Data collected by editors at Oxford Dictionaries revealed a huge increase in usage of the word in 2017 compared with 2016. The British election called by Prime Minister Theresa May in early June is believed to have caused a spike in usage. Britain saw a huge turnout of young voters hoping to make an impact as they rallied behind Labour Party leader Jeremy Corbyn. The Guardian and other publications dubbed their collective actions a “youthquake.”
The word “youthquake” may be the winner for 2017, but it is not new. It was coined in 1965 by Vogue Editor Diana Vreeland, who used it to highlight changes young people drove in the fashion and music industries.
Despite having deep political and cultural roots in 2017, the winning word was met with a wave of skepticism on social media.

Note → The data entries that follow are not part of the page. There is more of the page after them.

Compound	Space group	Theory	Total magnetic moment per atom [μ_B/atom]
Sn4SeBr6	No. 8	r2SCAN+rVV10	0.00
BaLi6	No. 123	DFT (r2SCAN)	0.00
AuK3SO4	No. 215	r2SCAN+rVV10	0.00
chalcopyrite-type CuPN2	-	hybrid DFT (HSE06)	0.00
AcYCs2S4	No. 166	DFT (r2SCAN)	0.00
Be4Na7KI16	No. 2	r2SCAN+rVV10	0.00
Th2CuTe6	No. 6	r2SCAN+rVV10	0.00
InZnLi	No. 187	DFT-PBEsol	0.00
CsAs4O6Br	No. 191	r2SCAN+rVV10	0.00
Ba5O4(OH)2	P-3m1	HSE06+D3	0.00
Cu2SbAsS4	P21/m	DFT (r2SCAN)	0.00
Al4Zn2TiHf	No. 123	DFT (r2SCAN)	0.00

Simulation summary

Compound, Space group, System, Theory, Result, observed
tetragonal Co2Cu3Ni3, P4mm, -, DFT (PBEsol), lattice parameter along the a axis 2.471 angstrom; cell parameter along the c axis 14.04 angstrom; crystal density 9.382 g/cc; average nearest-neighbor distance 2.442 angstrom; shortest bond length from Ni to its first coordination sphere 2.433 angstrom; longest Ni–neighbour distance in the first coordination sphere 2.493 angstrom, -
tetragonal O3SrTi, P4/mbm, in the unit cell of SrHfO3, DFT (LDA), electron band mass 0.59 m₀, "O3SrTi (phase not stated): electron mass = 5 m_e (1.4e+20 carriers per cm³, 0.3 to 4 K, density-of-states, all ellipsoids, n-type, electronic heat capacity)"
Sr2VSbO6, P4/mmm, -, DFT (PBE), electronic density of states near the Fermi level (within about 0.2 eV) 0.218 states/eV per atom; near-EF spin polarization 90.41 %; largest atomic spin magnetic moment 1.734 μ_B, -
Ag9In2Sn, P-3m1, -, LDA (VWN), electronic density of states near the Fermi level (within about 0.4 eV) 0.301 states/eV per atom, -
monoclinic F10FeGa2Mn, C2/m, -, DFT (PBE), magnetic moment per atom 0.64 μB/atom, -
orthorhombic FeO4V, F222, in the unit cell of FeNbO4, DFT (PBE), average nearest-neighbor distance 1.941 angstrom; average V-site bond length (6 nearest neighbors) 1.939 angstrom, -
RuW7, Im-3m, -0.8% uniaxial strain along [111], DFT (PBEsol), mean atomic volume 15.4 Å³/atom, -
orthorhombic CoNaO2, Pmmn, +2% [001] uniaxial strain, DFT (PBE), mean atomic volume 10.8 Å³/atom, -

“I run a charity for young people. This is not a word that I have ever heard used. Anywhere. By Anyone. ,” tweeted Ruth Ibegbuna, chief executive of a youth leadership and social change organization in Britain.
“So, 'Youthquake' is Oxford English Dictionaries word of the year. Never heard it being said, no idea what it means ... must have missed the memo on this one,” wrote another baffled Twitter user.

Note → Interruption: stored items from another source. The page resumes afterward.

Calculated properties

Crystal  Symmetry  Case  Functional  Remark  Result
hexagonal Al3YC3  No. 194  indium substitutional on aluminum (3-fold site), 1 out of 18  r2SCAN meta-GGA  -  unit-cell edge length a 3.445 angstrom; unit-cell edge length c 17.30 angstrom; average distance from the impurity site to the 3 nearest atoms 2.149 angstrom; volume change per atom 1.764 %
triclinic V2Bi4O11  No. 2  arsenic substitutional on bismuth (site 2 of 2), 1 out of 8  HSE06 hybrid DFT  -  unit-cell edge length a 5.757 angstrom; cell parameter along the b axis 5.800 angstrom; unit-cell edge length c 8.200 angstrom; average distance from the impurity site to the 7 nearest atoms 2.603 angstrom; volume change per atom 0.483 %
orthorhombic In3Pd13  No. 38  -  r2SCAN meta-GGA  -  unit-cell edge length a 8.139 angstrom; cell parameter along the b axis 7.596 angstrom; unit-cell edge length c 8.151 angstrom
alpha-copper(II) orthovanadate  -  ruthenium substitutional on vanadium, 1 out of 4  r2SCAN meta-GGA  doubtful  unit-cell edge length a 5.173 angstrom; cell parameter along the b axis 5.360 angstrom; unit-cell edge length c 6.581 angstrom; average distance from the impurity site to the 4 nearest atoms 1.795 angstrom; volume change per atom 1.403 %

DFT results

Task: estimate the DFT-r2SCAN result for GaCd3Pd8 [P1].
Answer: E_f -0.42 eV atom⁻¹

Q: What does DFT-HSE06 give for Pb5Se2Te3 [I4/mmm] (remark: doubtful: it includes the strain energy of another functional's geometry)?
A: The E_f is -0.50 eV atom⁻¹.

Q: What does DFT-r2SCAN give for Al5PtRh4 [P4/mmm]?
A: The E_f is -1.12 eV atom⁻¹.

Task: estimate the SevenNet-0+D3(BJ) (machine-learned potential) result for Zn5S4Se [I-4].
Answer: E_f -0.83 eV atom⁻¹

Task: estimate the SevenNet-0+D3(BJ) (machine-learned potential) result for Mg2SiO4 [P-3m1].
Answer: E_f -2.88 eV atom⁻¹
When Mg2SiO4 (orthorhombic, Pnma) is measured, the formation enthalpy is -2172 kJ/mol (298 K).

Q: What does DFT-PBEsol give for GaFe4W2V [Pmmm]?
A: The E_f is -0.03 eV atom⁻¹.

Task: estimate the DFT-HSE06 result for B19 TiPd [Pmma] (remark: doubtful: it includes the strain energy of another functional's geometry).
Answer: E_f -0.60 eV atom⁻¹

Task: estimate the mBEEF result for Cs2HgF6 [Fm-3m] (remark: doubtful: it includes the strain energy of another functional's geometry).
Answer: E_f -1.93 eV atom⁻¹

Q: What does PET-MAD-S 1.6 (machine-learned potential) give for TcTlCsFCl5 [Imm2]?
A: The E_f is -1.46 eV atom⁻¹.

Q: What does DFT-HSE06 give for TiRhPtAu [I-4m2] (remark: doubtful: it includes the strain energy of another functional's geometry)?
A: The E_f is -0.71 eV atom⁻¹.

Task: estimate the DFT-r2SCAN result for RuNi5Co2Ge2Si6 [P1].
Answer: E_f -0.35 eV atom⁻¹

Q: What does rVV10 give for Hf4Ni4Bi3Sb [Fmm2]?
A: The E_f is -0.36 eV atom⁻¹.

While some mocked the winning word, others pointed out that “youthquake” was the title of a 1985 album from British pop group Dead or Alive.
So how exactly is the word of the year decided?
The Oxford Dictionaries Word of the Year, selected annually since 2004, is a tradition many look forward to. Winners are picked for their “lasting potential as a word of cultural significance.”
“We try to choose a word that reminds us about where we've been,” said Casper Grathwohl, president of the Dictionaries Division. “Sometimes, our choice is serious, other times playful.” Each year, the winning word is expected to reflect the mood or ethos of the past 12 months.
“ ‘Youthquake’ is not an obvious choice,” Grathwohl wrote in a blog post. He added that the word has “yet to land firmly on American soil, but strong evidence in the U.K. … calls it out as a word on the move.” Oxford Dictionaries states that the political word offers a beacon of hope after a “difficult and divisive year.”
Just two years ago, Oxford sparked controversy after selecting “pictograph.” Many were confused that the word of the year was not a word but an emoji — the face with tears of joy, to be precise.
Other words that made this year's shortlist include: milkshake duck, white fragility, unicorn, kompromat, broflake, newsjacking, gorpcore and antifa.
Past winners include post-truth (2016), vape (2014) and selfie (2013).